* **BRIEF**
Please print the entries below exactly, from the line with "volume of Zn" through the line with "At the PET-OMat-S", including both of those lines and leaving out all others.
========
First-principles data

1. LaGaSe2 (Pm), (11-1) surface: DFT-r2SCAN surface energy γ 0.56 J/m^2
2. Zn₃Al₂Te₆ (zinc aluminum telluride) (C2), (211̄) slab: DFT-r2SCAN surface energy γ 0.38 J/m^2
3. ScGe (Cmcm): isotropic Eliashberg theory in r2SCAN Tc (iso. Eliashberg, r2SCAN, incl. any SOC correction) 0.0 K
4. silinaite (NaLiSi₂O₅·2H₂O): DFT-r2SCAN calculated band gap Eg 5.73 eV
5. BiScO4 (Cmmm): DFT-HSE06 calculated min. direct gap 1.73 eV
6. C49 ZrSi₂, (111) slab: DFT-r2SCAN workfunction 4.00 eV [experimental value: ZrSi2 (Cmcm): work function = 4.1 eV]
7. CaZnGa₄ intermetallic (P6/mmm): DFT-r2SCAN net spin moment 0.00 μ_B/atom
8. Sc₄CSb₂ (I4/mmm), (001) slab: DFT-r2SCAN workfunction 2.99 eV
9. Y₃Pt₄Ge₆ (yttrium platinum germanide) (P2₁/m): DFT-r2SCAN crystal density 9.96 g/cm³, E_hull (compound itself excluded from the hull) 0 meV per atom, cohesive energy 5.43 eV per atom, total density of states (TDOS) at EF 0.34 per eV per atom
10. ordered Mg₀.₈Zn₀.₂Se (R3m): strained cells' levels (r2SCAN, without spin-orbit coupling) deformation potential constant for holes 2.3 eV
11. LaTi4N6 (Cmcm): DFT-r2SCAN formation energy from the elements -1.74 eV per atom
12. YCuTe₂ (yttrium copper telluride) (P2/m): DFT-r2SCAN crystal density 6.04 g/cm³, E_hull (compound itself excluded from the hull) 25 meV per atom, cohesive energy 4.20 eV per atom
compound & symmetry & case & theory & remark & result \\
\hline
orthorhombic In2Ga3As5 & #44 & +3% biaxial strain in the (001) plane & GFN1-xTB (tight binding) & - & strain energy per atom 9.714 meV atom⁻¹; mean biaxial stress (tension positive) 2.040 GPa \\
Mo6MnFeAl4C4 & Cm & +2.4% uniaxial strain along [010], other dimensions held & MACE-MPA-0 (machine-learned potential) & - & strain energy per atom 6.079 meV atom⁻¹; σ (uniaxial, tension positive) 6.306 GPa \\
pyrochlore yttrium ruthenate & - & -3% biaxial strain in the (001) plane & DFT-PBEsol & doubtful & strain energy per atom 23.26 meV atom⁻¹; mean biaxial stress (tension positive) -10.57 GPa \\
orthorhombic Cu2HgSiO4 & #31 & -2.25% uniaxial strain along [010] & DFT-r2SCAN & - & strain energy per atom 1.401 meV atom⁻¹; σ (uniaxial, tension positive) -1.599 GPa \\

DFT results

PBE predicts that TiVW₂N₂ [C222₁] has an atomic volume of 11.7 Å3/atom.

MS2 gives ZrHfN₂ [P4/mmm] an atomic volume of 11.7 Å3/atom.

PBEsol gives BaSrHfZrO6 [F-43m] a theoretical density of 6.910 g/cm3, a mean nearest-neighbour distance of 2.236 angstrom, a unit cell dimension a of 8.280 angstrom and an avg. NN distance at the Zr site (6 neighbors) of 2.080 angstrom.

r²SCAN+rVV10 predicts that BiSeI (bismuth selenoiodide) [Pnma] (cell parameters taken from BiSI) (remark: doubtful) has a harmonic mean of the directional hole effective masses of 0.563 m_e.

r²SCAN+rVV10 gives CdCl2-type nickel iodide a magnetic moment of 0.00 μB per atom.

LDA gives TaNbCo6 [Fm-3m] a heat of formation of -0.31 eV/atom.

PBE+D3(BJ) gives Ga₃InSb₄ [P3m1] a heat of formation of -0.06 eV/atom.

r2SCAN gives Hf₃SnO₈ [P4̄m2] a calculated bandgap of 2.98 eV.

PBEsol predicts that HfWC2 [P4/mmm] (on the lattice of HfTaC2) has an elastic modulus C13 of 97.49 GPa, an elastic modulus C33 of 626.4 GPa, an elastic modulus C44 of 172.1 GPa, a Poisson's ratio νH in the Hill approximation of 0.214, a polycrystalline longitudinal sound velocity of 6.137 km/s and a speed of sound (shear waves, polycrystal) of 3.701 km/s.

As measured, TiNiSn (F-43m) has a shear modulus of 67.5 GPa (half-Heusler, isotropic polycrystal, printed as c44, RUS), a Young's modulus of 171.6 GPa (half-Heusler, polycrystal, hot-pressed, RUS) and a Poisson's ratio of 0.271 (half-Heusler, polycrystal, hot-pressed). SevenNet-0+D3(BJ) (machine-learned potential) predicts that half-Heusler TiNiSn [F-43m] has a VRH shear modulus G of 28.94 GPa, a Young's modulus (Voigt–Reuss–Hill average) of 80.67 GPa, an elastic modulus C11 of 186.2 GPa, an elastic modulus C12 of 97.12 GPa, an elastic modulus C44 of 21.54 GPa and a Poisson's ratio νH in the Hill approximation of 0.394.

PBEsol predicts that In2Ga2SbBi3 [Pm] (remark: doubtful: the k-mesh, or the interpolation on it, may be too coarse) has a DOS near EF (about ±0.2 eV) of 0.253 states/eV per atom.

MACE-MPA-0+D3(BJ) (machine-learned potential) gives GaAl3N4 [Pm] (-1% biaxial strain in the (010) plane) a strain-induced change in total energy of 2.305 meV atom⁻¹ and a direction-averaged in-plane stress σip (positive for tension) of -3.430 GPa.

PBEsol predicts that ZrTa₃Si₄ [Pmm2] has an atomic volume of 16.1 Å3/atom.

As measured, CsCuCl3 (P6122) at ambient pressure has a volume of 26.94 Å³/atom (diffraction). PBE predicts that high-temperature hexagonal cesium copper trichloride (at 1 gigapascals) has an atomic volume of 26.6 Å3/atom.

rigid-ion Morse (force field) gives MgSnO₃ (magnesium metastannate) [R3c] (-3% [0001] uniaxial strain, lateral dimensions fixed) (remark: without LO-TO splitting) a maximum zone-center phonon frequency (no LO-TO splitting) of 831 cm⁻¹.

Experimentally, unstrained Ni (fcc, Fm-3m) has a saturation moment per atom of 0.61 μB (0 K). rSCAN gives hcp nickel ((0001)-plane biaxial strain: +1.5%) a magnetic moment of 0.67 μB per atom.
| Compound | System | Theory | Remark | Result |
|---|---|---|---|---|
| monoclinic (P21/c) HfO2 with Si on 6.25% of the cation sites | clamped to the polar phase's (001) plane at +2% biaxial strain, in its own lowest orientation, one quasi-random Hf30Si2O64 cell | r2SCAN+rVV10 | - | Born effective charge Z* of Si (average) 4.06 e; Born effective charge Z* of Hf (average) 5.10 e; Born effective charge Z* of O (average) -2.52 e |
| tetragonal P42/nmc Hf0.5Zr0.5O2 with Si substituting 6.25% of the cations | cell and ions relaxed to zero stress, single Hf15Zr15Si2O64 SQS cell | r2SCAN+rVV10 | the tetragonal cell is distorted, and is tetragonal only on average; the cell is held, and may deform if free | Born effective charge Z* of Si (average) 3.88 e; Born effective charge Z* of Hf (average) 5.26 e; Born effective charge Z* of Zr (average) 5.35 e; Born effective charge Z* of O (average) -2.61 e |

{"formula": "Na2AcOsO6", "sg": "P21/c, monoclinic", "xc": "DFT (r2SCAN)", "average QTAIM atomic volume of Na [Å3]": 8.4, "average QTAIM atomic volume of Ac [Å3]": 22.4, "average QTAIM atomic volume of Os [Å3]": 9.4, "average QTAIM atomic volume of O [Å3]": 15.0}
{"formula": "ZnGeSe2", "sg": "P3m1, trigonal", "xc": "r2SCAN+rVV10", "average QTAIM atomic volume of Zn [Å3]": 14.5, "average QTAIM atomic volume of Ge [Å3]": 19.0, "average QTAIM atomic volume of Se [Å3]": 29.5}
DFT results

At the PET-OMat-S (machine-learned potential) level, a (11-20)-oriented MgSc4C2S surface (P-6m2, no. 187) (film 6.7 angstroms in thickness) shows a γ_surf of 1.2 J/m^2.
At the HSE12s level, Ta4AgAu (P1, no. 1) shows a calculated band-gap energy of 0.0 eV.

## Nb$_2$YbO$_6$ (C2/m)
r2SCAN meta-GGA results
Yb magnetic moment: 0.23 μB
Nb magnetic moment: -0.05 μB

ordered MoSe$_{1.5}$Te$_{0.5}$ (Pmm2, orthorhombic), biaxial ε$_∥$ = -2.25%, (010) plane by DFT (LDA) (remark: doubtful) => electron effective mass 0.66 m_0
hexagonal GaInO$_3$, at 3 GPa by DFT-PBEsol => electron effective mass 0.20 m_0
ordered CdS$_{0.8}$Se$_{0.2}$ (R3m, rhombohedral), at 2 GPa by mBJ => electron effective mass 0.23 m_0
GeO$_6$Si$_2$ (C222, orthorhombic) by GLLB-SC => electron effective mass 0.60 m_0
half-Heusler PtSnTi (F-43m, cubic) by DFT-PBE => electron effective mass 0.59 m_0
O$_6$Pb$_2$SnTi (Amm2, orthorhombic) by TPSS (remark: doubtful: the cell's symmetry or starting geometry may have kept it from a lower structure) => electron effective mass 0.35 m_0
Cr$_3$LiO$_8$ (Pnnm, orthorhombic) by DFT-PBEsol (remark: not the ground state) => electron effective mass 1.09 m_0
ordered In$_{0.5}$Al$_{0.5}$P$_{0.5}$As$_{0.5}$ (Pmm2, orthorhombic) by rSCAN => electron effective mass 0.31 m_0
BaMgSeTe (R3m, rhombohedral) by GLLB-SC => electron effective mass 0.42 m_0
Ba2ScTaO6 (P4/mmm) by revTPSS (remark: doubtful) => electron effective mass 0.44 m_0
bromine(III) fluoride (BrF$_3$) (Cmc2$_1$, orthorhombic), (001)-plane biaxial strain: +1%, cell clamped out of plane by vdW-DF-C09 (remark: doubtful: it relaxed to a cell whose proportions differ from the given one's by over 8%) => electron effective mass 1.48 m_0
Na6O2BrI (P4/mmm), -0.5% biaxial strain in the (100) plane by DFT-PBE => electron effective mass 0.29 m_0
Mg$_5$Se$_6$Zn (R3, rhombohedral) by DFT-PBE => electron effective mass 0.18 m_0
W3MoO12 (P4), -3% biaxial strain in the (001) plane by PW91+U (remark: doubtful) => electron effective mass 0.31 m_0
Al$_2$InN$_6$Y$_3$ (P3m1, trigonal) by DFT-PBEsol => electron effective mass 0.25 m_0
Ga2GeSiO7 (Cm) by DFT (LDA) => electron effective mass 0.32 m_0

First-principles data

- Sn<sub>4</sub>Si<sub>3</sub>C (space group P3m1), +0.75% equibiaxial strain in (0001): DFT-PBEsol atomic volume 24.4 Å³/atom
- ZnCaPH (space group R-3m): rev-vdW-DF2 Debye temperature from elastic constants 475.4 K
- CaPtAs2O8 (space group C2/m), -1% biaxial strain in the (001) plane: PBE0 calculated E<sub>g</sub> (direct) 4.353 eV, strain energy 1.169 meV per atom, average in-plane stress (tensile positive) -1.407 GPa
- CaBaGe<sub>4</sub>S<sub>10</sub> (space group P1): DFT-PBEsol ΔE<sub>f</sub> -0.76 eV per atom
- HfCu<sub>2</sub>Ba<sub>2</sub>Se<sub>3</sub>S<sub>2</sub> (space group C2/m): MACE-MPA-0 (machine-learned potential) G<sub>VRH</sub> 21.83 GPa, Young's modulus (Voigt–Reuss–Hill average) 56.63 GPa, largest normal-mode wavenumber at the simulation cell's Brillouin-zone center 263.1 cm-1, mixing energy relative to Ba<sub>2</sub>Cu<sub>2</sub>HfS<sub>5</sub> and Ba<sub>2</sub>Cu<sub>2</sub>HfSe<sub>5</sub> in the C2/m structure 4.236 meV per atom, polycrystalline Poisson's ratio ν (Hill average) 0.297, polycrystalline longitudinal sound velocity 3.572 km s⁻¹
- YBr3 (space group R-3): BEEF-vdW atomic volume 37.9 Å³/atom
- MnCoPtNi intermetallic (space group Pmmm), -1.5% equibiaxial strain in (001): DFT-PBEsol (remark: without LO-TO splitting) highest-frequency Γ mode without LO–TO splitting 283 cm-1
- RuCu<sub>8</sub> intermetallic (space group I4/mmm), at p = 3 GPa: DFT-r2SCAN volume change -1.621 %
- α′-Ag3In (space group Pm-3m), +1% uniaxial strain along [111], other dimensions held: WC lowest optical phonon frequency at Γ (imaginary shown as negative) 96.11 cm-1
- zirconium molybdenum sulfide (Zr<sub>2</sub>MoS<sub>6</sub>) (space group C2/m): r2SCAN+rVV10 (remark: doubtful: the cells may be in different spin or electronic states, so their differences needn't come from the stated change) avg. NN distance r<sub>NN</sub> 2.501 Å, average distance from the Mo site to its 6 nearest neighbors 2.469 Å
- potassium lithium copper bromide (KLiCu<sub>2</sub>Br<sub>4</sub>) (space group I222): DFT-r2SCAN atomic volume 27.8 Å³/atom
- ZnCdMg<sub>2</sub>Se<sub>2</sub>S<sub>2</sub> (space group Amm2): AM05 atomic volume 24.1 Å³/atom
- CaMn2NP (space group Cmcm): PET-OMat-S (machine-learned potential) ΔE<sub>f</sub> -0.85 eV per atom
- NiAg<sub>2</sub>In<sub>4</sub> intermetallic (space group R-3m): MS1 density of states N(E) averaged over approximately E<sub>F</sub> ± 0.2 eV 0.419 states/eV per atom
- Zr2CN (space group P3m1): r2SCAN+SOC density of states N(E) averaged over approximately E<sub>F</sub> ± 0.4 eV 0.240 states/eV per atom
- Zr<sub>3</sub>O<sub>2</sub>S (space group P6<sub>3</sub>/mmc): DFT-HSE06 (remark: doubtful: it includes the strain energy of another functional's geometry) ΔE<sub>f</sub> -2.08 eV per atom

When tetragonal Bi<sub>2</sub>AgY (P4/nmm) is calculated with r2SCAN+rVV10, the degree of current spin polarization (negative when minority-spin dominated) is 0.0 %, the root-mean-square Fermi speed ⟨v_F²⟩^(1/2) is 8.83 10⁵ m/s, the ħω_p (minimum over directions) is 2.93 eV, the product of bulk resistivity and electron mean free path is 22.1 10⁻¹⁶ Ω m², the ρλ figure of merit along the optimum axis is 18.1 10⁻¹⁶ Ω m² and the product of bulk resistivity and mean free path along the least favourable axis is 39.7 10⁻¹⁶ Ω m².
When Sr2OsN3 (Imm2) is calculated with r2SCAN meta-GGA, the degree of current spin polarization (negative when minority-spin dominated) is 0.0 %, the ħω_p (minimum over directions) is 0.19 eV, the highest plasma energy ħω_p calculated with r2SCAN is 5.33 eV, the product of bulk resistivity and electron mean free path is 47.1 10⁻¹⁶ Ω m², the ρλ figure of merit along the optimum axis is 16.1 10⁻¹⁶ Ω m² and the root-mean-square Fermi speed ⟨v_F²⟩^(1/2) is 9.37 10⁵ m/s.
When TaSe2S (P21/m) is calculated with r2SCAN+rVV10, the degree of current spin polarization (negative when minority-spin dominated) is 0.0 %, the root-mean-square Fermi speed ⟨v_F²⟩^(1/2) is 8.86 10⁵ m/s, the ħω_p (minimum over directions) is 1.60 eV, the product of bulk resistivity and electron mean free path is 19.4 10⁻¹⁶ Ω m², the ρλ figure of merit along the optimum axis is 10.3 10⁻¹⁶ Ω m² and the product of bulk resistivity and mean free path along the least favourable axis is 91.3 10⁻¹⁶ Ω m².
We ran r2SCAN meta-GGA on monoclinic GaV<sub>3</sub>Nb<sub>2</sub> (Cm) and found that its degree of current spin polarization (negative when minority-spin dominated) is 0.0 %, its ħω_p (minimum over directions) is 1.66 eV, its largest principal plasma frequency is 2.11 eV, its product of bulk resistivity and electron mean free path is 24.5 10⁻¹⁶ Ω m², its ρλ figure of merit along the optimum axis is 19.9 10⁻¹⁶ Ω m² and its product of bulk resistivity and mean free path along the least favourable axis is 28.4 10⁻¹⁶ Ω m².
We ran r2SCAN meta-GGA on cubic Ir<sub>3</sub>Fe (Pm-3m) and found that its degree of current spin polarization (negative when minority-spin dominated) is 0.0 %, its ħω_p (minimum over directions) is 5.01 eV, its largest principal plasma frequency is 5.01 eV, its product of bulk resistivity and electron mean free path is 8.4 10⁻¹⁶ Ω m², its ρλ figure of merit along the optimum axis is 8.4 10⁻¹⁶ Ω m² and its product of bulk resistivity and mean free path along the least favourable axis is 8.4 10⁻¹⁶ Ω m².
When NdPt2O4 (I41/a) is calculated with r2SCAN+rVV10, the degree of current spin polarization (negative when minority-spin dominated) is 0.0 %, the root-mean-square Fermi speed ⟨v_F²⟩^(1/2) is 2.78 10⁵ m/s, the product of bulk resistivity and electron mean free path is 22.8 10⁻¹⁶ Ω m², the ρλ figure of merit along the optimum axis is 15.7 10⁻¹⁶ Ω m², the largest principal plasma frequency is 3.66 eV and the ħω_p,max − ħω_p,min is 3.18 eV.
When Cs2Mo3As3 (P-6m2) is calculated with r2SCAN+rVV10, the degree of current spin polarization (negative when minority-spin dominated) is 0.0 %, the Fermi velocity is 2.64 10⁵ m/s, the ħω_p (minimum over directions) is 0.61 eV, the product of bulk resistivity and electron mean free path is 65.2 10⁻¹⁶ Ω m², the ρλ figure of merit along the optimum axis is 27.6 10⁻¹⁶ Ω m² and the product of bulk resistivity and mean free path along the least favourable axis is 205.5 10⁻¹⁶ Ω m².
We ran r2SCAN meta-GGA on orthorhombic NbHfP (Pnma) and found that its degree of current spin polarization (negative when minority-spin dominated) is 0.0 %, its ħω_p (minimum over directions) is 2.95 eV, its largest principal plasma frequency is 3.62 eV, its product of bulk resistivity and electron mean free path is 18.6 10⁻¹⁶ Ω m², its ρλ figure of merit along the optimum axis is 16.3 10⁻¹⁶ Ω m² and its product of bulk resistivity and mean free path along the least favourable axis is 23.8 10⁻¹⁶ Ω m².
========
* **ANSWER AREA**
{"formula": "ZnGeSe2", "sg": "P3m1, trigonal", "xc": "r2SCAN+rVV10", "average QTAIM atomic volume of Zn [Å3]": 14.5, "average QTAIM atomic volume of Ge [Å3]": 19.0, "average QTAIM atomic volume of Se [Å3]": 29.5}
DFT results

At the PET-OMat-S (machine-learned potential) level, a (11-20)-oriented MgSc4C2S surface (P-6m2, no. 187) (film 6.7 angstroms in thickness) shows a γ_surf of 1.2 J/m^2.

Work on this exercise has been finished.